Most of the coaches agree that the level of sportsmanship has decreased over the years. Some credit bad habits picked up in youth sports programs; parents who overinvest time and money, skewing a fragile balance; precedents set by for-profit AAU programs and club teams. Things go quickly from participation trophies for all to cutthroat competition vying for a few top spots.

“Children don’t have unstructured play anymore,” adds Kevin. “The decline of the multiple-sport athlete is a result of that, and a shame, I think. Today, young people train year-round for a single sport, which doesn’t allow for their working with different teammates, having different experiences and exposure.”

“As a high school coach, you have to foster your players’ getting to know each other,” says Lamar. Every Saturday morning, before their afternoon home games, Lamar takes his basketball team to eat breakfast together in the dining hall. “I want my players to be around each other, to know each other and get a sense of the people they are off the field.”

“Many college athletes are good examples for our players,” adds Anne. “I take my team to college games to see positive examples of talented, hard-working, respectful athletes—role models for my players.”

“Teaching what it means to be a teammate is also important,” says Britney. “I explain that they have to respect each other and work hard for one another, but that they don’t have to be best friends.”

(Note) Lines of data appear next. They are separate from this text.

Relaxed structures: P63/m PrBr3(10-11) on F-43m GaAs(100)

2 cells of PrBr3(10-11) on 8 of GaAs(100), with [1-210] along [01-1]; the film is strained by +0.7% and −2.4% in the plane and +0.5% along its normal. The learned potential PET-MAD placed the film on the substrate, for up to three pairs of terminations. DFT then relaxed up to 6 Å on each side of the interface, with the rest of the substrate held and the rest of the film rigid, and the same atoms of each slab alone.

The interface (64 As, 60 Br, 64 Ga and 20 Pr atoms), relaxed in r2SCAN+rVV10:
208
Lattice="0 7.9899 0 -15.9798 0 0 0 0 56" pbc="T T F"
Ga -7.989 -0.001 7.515
Ga 0.001 -0.001 7.515
Ga -11.984 3.994 7.515
Ga -3.994 3.994 7.515
As -11.988 1.708 7.609
As -3.998 1.708 7.609
As -7.996 2.286 7.61
As -0.006 2.286 7.61
As -7.993 5.703 7.609
As -0.003 5.703 7.609
As -11.991 6.281 7.61
As -4.001 6.281 7.61
Ga -13.986 1.995 9.117
Ga -9.992 1.996 9.116
Ga -5.996 1.995 9.117
Ga -2.002 1.996 9.116
Ga -13.987 5.991 9.116
Ga -9.991 5.99 9.117
Ga -5.997 5.991 9.116
Ga -2.001 5.99 9.117
As -13.981 3.991 10.563
As -9.99 3.992 10.565
As -5.991 3.991 10.563
As -2 3.992 10.565
As -13.985 7.987 10.565
As -9.986 7.986 10.563
As -5.995 7.987 10.565
As -1.996 7.986 10.563
Ga -11.985 0 11.972
Ga -7.99 0 11.972
Ga -3.995 0 11.972
Ga 0 0 11.972
Ga -11.985 3.995 11.972
Ga -7.99 3.995 11.972
Ga -3.995 3.995 11.972
Ga 0 3.995 11.972
As -11.985 1.998 13.384
As -7.99 1.998 13.384
As -3.995 1.998 13.384
As 0 1.998 13.384
As -11.985 5.992 13.384
As -7.99 5.992 13.384
As -3.995 5.992 13.384
As 0 5.992 13.384
Ga -13.982 1.998 14.797
Ga -9.987 1.998 14.797
Ga -5.992 1.998 14.797
Ga -1.998 1.998 14.797
Ga -13.982 5.992 14.797
Ga -9.987 5.992 14.797
Ga -5.992 5.992 14.797
Ga -1.998 5.992 14.797
As -13.982 0 16.209
As -9.987 0 16.209
As -5.992 0 16.209
As -1.998 0 16.209
As -13.982 3.995 16.209
As -9.987 3.995 16.209
As -5.992 3.995 16.209
As -1.998 3.995 16.209
Ga -11.985 0 17.622
Ga -7.99 0 17.622
Ga -3.995 0 17.622
Ga 0 0 17.622
Ga -11.985 3.995 17.622
Ga -7.99 3.995 17.622
Ga -3.995 3.995 17.622
Ga 0 3.995 17.622
As -11.985 1.998 19.034
As -7.99 1.998 19.034
As -3.995 1.998 19.034
As 0 1.998 19.034
As -11.985 5.992 19.034
As -7.99 5.992 19.034
As -3.995 5.992 19.034
As 0 5.992 19.034
Ga -13.982 1.998 20.447
Ga -9.987 1.998 20.447
Ga -5.992 1.998 20.447
Ga -1.998 1.998 20.447
Ga -13.982 5.992 20.447
Ga -9.987 5.992 20.447
Ga -5.992 5.992 20.447
Ga -1.998 5.992 20.447
As -13.982 0 21.859
As -9.987 0 21.859
As -5.992 0 21.859
As -1.998 0 21.859
As -13.982 3.995 21.859
As -9.987 3.995 21.859
As -5.992 3.995 21.859
As -1.998 3.995 21.859
Ga -3.997 0.016 23.271
Ga -15.974 3.982 23.254
Ga -11.988 4 23.28
Ga -7.984 4.002 23.282
Ga -3.998 4.011 23.286
Ga -15.973 7.986 23.294
Ga -11.99 7.986 23.279
Ga -7.988 7.983 23.268
As -15.977 2.02 24.704
As -12.011 2 24.683
As -7.965 1.985 24.671
As -3.989 2.005 24.705
As -15.941 5.95 24.667
As -11.966 5.993 24.707
As -7.998 6.005 24.706
As -4.005 6.023 24.685
Ga -9.983 2.002 26.048
Ga -5.99 2.026 26.143
Ga -13.96 5.984 26.137
Ga -6.002 5.99 26.135
Ga -1.966 6.019 26.052
Ga -13.99 1.931 26.158
Ga -1.989 2.026 26.153
Ga -9.981 6.011 26.173
As -9.711 0.107 27.606
As -10.279 3.931 27.588
As -5.724 4.007 27.628
As -2.327 4.114 27.602
As -14.29 7.939 27.622
As -1.59 7.951 27.564
As -13.746 3.978 27.703
As -6.172 7.969 27.695
Ga -3.857 0.09 27.831
Ga -8.008 4.006 27.85
Ga -0.07 3.898 28.025
Ga -11.997 7.934 27.958
Br -3.875 1.842 29.912
Br -11.671 5.967 29.895
Br -0.137 2.555 30.286
Br -8.137 6.557 30.373
Br -12.965 1.006 30.843
Br -5.106 4.873 30.984
Pr -13.386 3.889 31.122
Pr -5.54 7.758 31.221
Pr -2.465 3.902 31.822
Br -10.518 3.141 31.936
Br -2.595 7.059 31.918
Pr -10.364 7.902 31.853
Br -15.738 5.198 32.591
Br -7.738 1.24 32.681
Br -12.422 6.061 33.23
Br -4.427 2.033 33.26
Br -0.93 1.833 33.579
Br -8.92 5.829 33.641
Br -13.572 2.701 33.976
Br -5.584 6.661 34.052
Br -10.727 0.82 34.741
Br -2.723 4.802 34.728
Pr -10.971 3.956 34.919
Pr -2.973 7.945 34.912
Pr -15.921 3.935 35.567
Pr -7.931 7.93 35.567
Br -8.165 3.088 35.751
Br -0.175 7.083 35.751
Br -5.351 1.213 36.512
Br -13.341 5.208 36.512
Br -2.032 2.081 36.944
Br -10.022 6.076 36.944
Br -14.496 1.81 37.299
Br -6.506 5.805 37.299
Br -11.177 2.68 37.731
Br -3.187 6.675 37.731
Br -8.364 0.804 38.491
Br -0.374 4.798 38.491
Pr -8.601 3.955 38.677
Pr -0.611 7.95 38.677
Pr -13.566 3.935 39.317
Pr -5.576 7.93 39.317
Br -5.81 3.088 39.501
Br -13.8 7.083 39.501
Br -2.997 1.213 40.261
Br -10.987 5.208 40.261
Br -15.657 2.081 40.694
Br -7.667 6.076 40.694
Br -12.141 1.81 41.049
Br -4.151 5.805 41.049
Br -8.822 2.68 41.48
Br -0.832 6.675 41.48
Br -6.01 0.804 42.241
Br -14 4.798 42.241
Pr -6.247 3.955 42.427
Pr -14.236 7.95 42.427
Pr -11.205 3.941 43.098
Pr -3.215 7.936 43.098
Br -3.419 3.092 43.266
Br -11.409 7.087 43.266
Br -0.59 1.257 44.016
Br -8.58 5.252 44.016
Br -13.201 2.023 44.567
Br -5.211 6.018 44.567
Br -9.672 1.797 44.782
Br -1.682 5.792 44.782
Br -6.335 2.66 45.239
Br -14.325 6.655 45.239
Br -3.534 0.811 46.074
Br -11.524 4.806 46.074
Pr -3.607 3.953 46.285
Pr -11.597 7.948 46.285
Pr -8.61 3.961 46.761
Pr -0.62 7.956 46.761
Br -1.048 2.796 47.56
Br -9.038 6.791 47.56
Br -13.883 0.386 48.209
Br -5.893 4.381 48.209
Br -10.319 2.083 48.279
Br -2.329 6.078 48.279

The strained slab of P63/m PrBr3(10-11) alone (60 Br and 20 Pr atoms), relaxed in r2SCAN+rVV10:
80
Lattice="0 7.9899 0 -15.9798 0 0 0 0 32" pbc="T T F"
Br -3.684 1.797 6.825
Br -11.673 5.791 6.825
Br -0.066 3.451 6.918
Br -8.056 7.446 6.918
Br -12.938 1.092 7.611
Br -4.947 5.088 7.609
Pr -13.356 3.927 8.317
Pr -5.366 7.922 8.316
Pr -2.374 3.931 8.789
Pr -10.364 7.925 8.789
Br -10.445 3.071 8.986
Br -2.455 7.067 8.986
Br -7.643 1.234 9.818
Br -15.632 5.229 9.818
Br -4.323 2.091 10.274
Br -12.313 6.086 10.275
Br -0.805 1.857 10.482
Br -8.795 5.852 10.482
Br -13.425 2.646 11.031
Br -5.435 6.641 11.03
Br -10.602 0.798 11.757
Br -2.612 4.793 11.757
Pr -10.811 3.95 11.924
Pr -2.821 7.945 11.924
Pr -15.784 3.931 12.575
Pr -7.794 7.926 12.575
Br -8.028 3.084 12.759
Br -0.038 7.079 12.759
Br -5.215 1.209 13.52
Br -13.205 5.204 13.52
Br -1.895 2.077 13.952
Br -9.885 6.072 13.952
Br -14.359 1.806 14.307
Br -6.369 5.801 14.307
Br -11.04 2.676 14.739
Br -3.05 6.671 14.739
Br -8.228 0.8 15.499
Br -0.238 4.795 15.499
Pr -8.464 3.951 15.685
Pr -0.474 7.946 15.685
Pr -13.429 3.931 16.325
Pr -5.439 7.926 16.325
Br -5.673 3.084 16.509
Br -13.663 7.079 16.509
Br -2.86 1.209 17.269
Br -10.85 5.204 17.269
Br -15.52 2.077 17.702
Br -7.53 6.072 17.702
Br -12.004 1.806 18.057
Br -4.014 5.801 18.057
Br -8.685 2.676 18.488
Br -0.696 6.671 18.488
Br -5.873 0.8 19.249
Br -13.863 4.795 19.249
Pr -6.11 3.951 19.435
Pr -14.1 7.946 19.435
Pr -11.068 3.937 20.106
Pr -3.078 7.932 20.106
Br -3.282 3.088 20.273
Br -11.272 7.083 20.273
Br -0.454 1.253 21.024
Br -8.444 5.248 21.024
Br -13.064 2.019 21.575
Br -5.074 6.014 21.575
Br -9.535 1.793 21.79
Br -1.545 5.788 21.79
Br -6.198 2.656 22.247
Br -14.188 6.651 22.247
Br -3.397 0.807 23.081
Br -11.387 4.803 23.081
Pr -3.471 3.949 23.293
Pr -11.46 7.944 23.293
Pr -8.473 3.957 23.769
Pr -0.483 7.952 23.769
Br -0.912 2.793 24.568
Br -8.902 6.788 24.568
Br -13.746 0.383 25.217
Br -5.756 4.378 25.217
Br -10.182 2.079 25.287
Br -2.192 6.074 25.287

The interface (64 As, 60 Br, 64 Ga and 20 Pr atoms), relaxed in r2SCAN+rVV10:
208
Lattice="0 7.9899 0 -15.9798 0 0 0 0 56" pbc="T T F"
As -11.982 1.977 6.909
As -3.992 1.977 6.909
As -15.977 5.972 6.909
As -7.987 5.972 6.909
Ga -13.483 1.994 8.694
Ga -10.49 1.994 8.701
Ga -5.493 1.994 8.694
Ga -2.501 1.994 8.701
Ga -14.485 5.989 8.701
Ga -9.488 5.989 8.694
Ga -6.496 5.989 8.701
Ga -1.498 5.989 8.694
As -13.981 3.991 10.022
As -9.988 3.994 10.02
As -5.991 3.991 10.022
As -1.998 3.994 10.02
As -13.983 7.989 10.02
As -9.986 7.986 10.022
As -5.993 7.989 10.02
As -1.997 7.986 10.022
Ga -7.99 0.022 11.454
Ga 0 0.022 11.454
Ga -11.985 4.017 11.454
Ga -7.991 3.974 11.453
Ga -3.995 4.017 11.454
Ga -0.001 3.974 11.453
Ga -11.986 7.969 11.453
Ga -3.996 7.969 11.453
As -11.985 1.998 12.868
As -7.99 1.998 12.868
As -3.995 1.998 12.868
As 0 1.998 12.868
As -11.985 5.992 12.868
As -7.99 5.992 12.868
As -3.995 5.992 12.868
As 0 5.992 12.868
Ga -13.982 1.998 14.281
Ga -9.987 1.998 14.281
Ga -5.992 1.998 14.281
Ga -1.998 1.998 14.281
Ga -13.982 5.992 14.281
Ga -9.987 5.992 14.281
Ga -5.992 5.992 14.281
Ga -1.998 5.992 14.281
As -13.982 0 15.693
As -9.987 0 15.693
As -5.992 0 15.693
As -1.998 0 15.693
As -13.982 3.995 15.693
As -9.987 3.995 15.693
As -5.992 3.995 15.693
As -1.998 3.995 15.693
Ga -11.985 0 17.106
Ga -7.99 0 17.106
Ga -3.995 0 17.106
Ga 0 0 17.106
Ga -11.985 3.995 17.106
Ga -7.99 3.995 17.106
Ga -3.995 3.995 17.106
Ga 0 3.995 17.106
As -11.985 1.998 18.518
As -7.99 1.998 18.518
As -3.995 1.998 18.518
As 0 1.998 18.518
As -11.985 5.992 18.518
As -7.99 5.992 18.518
As -3.995 5.992 18.518
As 0 5.992 18.518
Ga -13.982 1.998 19.931
Ga -9.987 1.998 19.931
Ga -5.992 1.998 19.931
Ga -1.998 1.998 19.931
Ga -13.982 5.992 19.931
Ga -9.987 5.992 19.931
Ga -5.992 5.992 19.931
Ga -1.998 5.992 19.931
As -13.982 0 21.343
As -9.987 0 21.343
As -5.992 0 21.343
As -1.998 0 21.343
As -13.982 3.995 21.343
As -9.987 3.995 21.343
As -5.992 3.995 21.343
As -1.998 3.995 21.343
Ga -11.985 0 22.755
Ga -7.99 0 22.755
Ga -3.995 0 22.755
Ga 0 0 22.755
Ga -11.985 3.995 22.755
Ga -7.99 3.995 22.755
Ga -3.995 3.995 22.755
Ga 0 3.995 22.755
As -15.941 1.998 24.134
As -11.958 1.997 24.122
As -7.98 2 24.226
As -4.027 2.01 24.154
As -12.009 5.982 24.194
As -7.977 5.984 24.165
As -3.958 5.975 24.215
As -0.009 5.988 24.158
Ga -13.92 1.937 25.529
Ga -1.992 1.943 25.465
Ga -10.036 1.992 25.601
Ga -14.042 6.019 25.614
Ga -9.972 5.976 25.568
Ga -5.99 5.971 25.592
Ga -5.958 1.989 25.664
Ga -1.934 6.019 25.657
As -13.915 3.928 26.95
As -14.171 0.038 27.005
As -1.943 0.09 26.981
As -1.798 3.863 26.97
As -9.949 3.996 27.029
As -6.026 7.934 27.048
As -10.113 7.959 26.966
As -5.908 4.021 27.103
Ga -8.119 0.239 28.333
Ga -12.188 7.676 28.321
Ga -3.94 7.775 28.341
As -15.806 3.416 28.444
Ga -3.777 4.232 28.364
Ga -7.956 3.725 28.494
Ga -11.939 4.351 28.454
Ga -0.07 0.656 28.642
Br -11.939 1.927 29.577
Br -8.426 6.066 29.627
Br -4.336 1.903 29.811
As -3.122 6.03 29.833
As -8.249 1.906 30.044
Ga -0.463 6.436 30.002
As -12.344 6.053 30.129
Br -1.44 3.168 31.149
Br -14.487 1.345 31.819
Pr -14.708 4.404 31.759
Pr -6.42 0.43 31.93
Br -6.19 5.446 31.907
Pr -11.693 0.589 32.468
Br -11.763 3.642 32.632
Pr -3.463 4.731 32.628
Br -3.587 7.833 32.769
Br -8.909 1.646 33.352
Br -0.834 5.901 33.442
Br -5.503 2.637 33.721
Br -13.524 6.581 33.721
Br -10.068 6.459 34.136
Br -2.052 2.511 34.381
Br -14.704 3.357 34.709
Br -6.693 7.338 34.773
Br -11.885 1.414 35.412
Br -3.888 5.464 35.506
Pr -12.097 4.584 35.581
Pr -4.093 0.631 35.67
Pr -9.057 0.594 36.261
Pr -1.067 4.589 36.261
Br -9.291 3.743 36.445
Br -1.301 7.737 36.445
Br -6.478 1.867 37.206
Br -14.467 5.862 37.206
Br -3.158 2.735 37.638
Br -11.148 6.73 37.638
Br -15.622 2.465 37.993
Br -7.632 6.459 37.993
Br -12.303 3.334 38.425
Br -4.313 7.329 38.425
Br -9.491 1.458 39.185
Br -1.501 5.453 39.185
Pr -1.737 0.614 39.371
Pr -9.727 4.609 39.371
Pr -6.702 0.594 40.011
Pr -14.692 4.589 40.011
Br -6.936 3.743 40.195
Br -14.926 7.737 40.195
Br -4.123 1.867 40.955
Br -12.113 5.862 40.955
Br -0.803 2.735 41.388
Br -8.793 6.73 41.388
Br -13.267 2.465 41.743
Br -5.277 6.459 41.743
Br -9.948 3.334 42.174
Br -1.958 7.329 42.174
Br -7.136 1.458 42.935
Br -15.126 5.453 42.935
Pr -15.363 0.614 43.121
Pr -7.373 4.609 43.121
Pr -4.341 0.601 43.792
Pr -12.331 4.596 43.792
Br -4.545 3.746 43.959
Br -12.535 7.741 43.959
Br -1.716 1.911 44.71
Br -9.706 5.906 44.71
Br -14.327 2.677 45.261
Br -6.337 6.672 45.261
Br -10.798 2.452 45.476
Br -2.808 6.447 45.476
Br -7.461 3.314 45.933
Br -15.451 7.309 45.933
Br -4.66 1.466 46.767
Br -12.65 5.461 46.767
Pr -12.723 0.613 46.979
Pr -4.734 4.608 46.979
Pr -1.746 0.62 47.455
Pr -9.736 4.615 47.455
Br -2.175 3.451 48.254
Br -10.164 7.446 48.254
Br -15.009 1.041 48.903
Br -7.019 5.036 48.903
Br -11.445 2.737 48.973
Br -3.455 6.732 48.973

“At the end of the day, I want my girls to go as hard as possible,” adds Anne. “That doesn’t mean stopping play when someone falls to help them up and see if they’re okay. Of course I want them to be compassionate, but I also want them to be competitors. There’s a fine line between the two.”

“In a really great season, you can have both,” adds Britney. “Nothing is better than being at the top of the league and winning the ISL sportsmanship award, too.”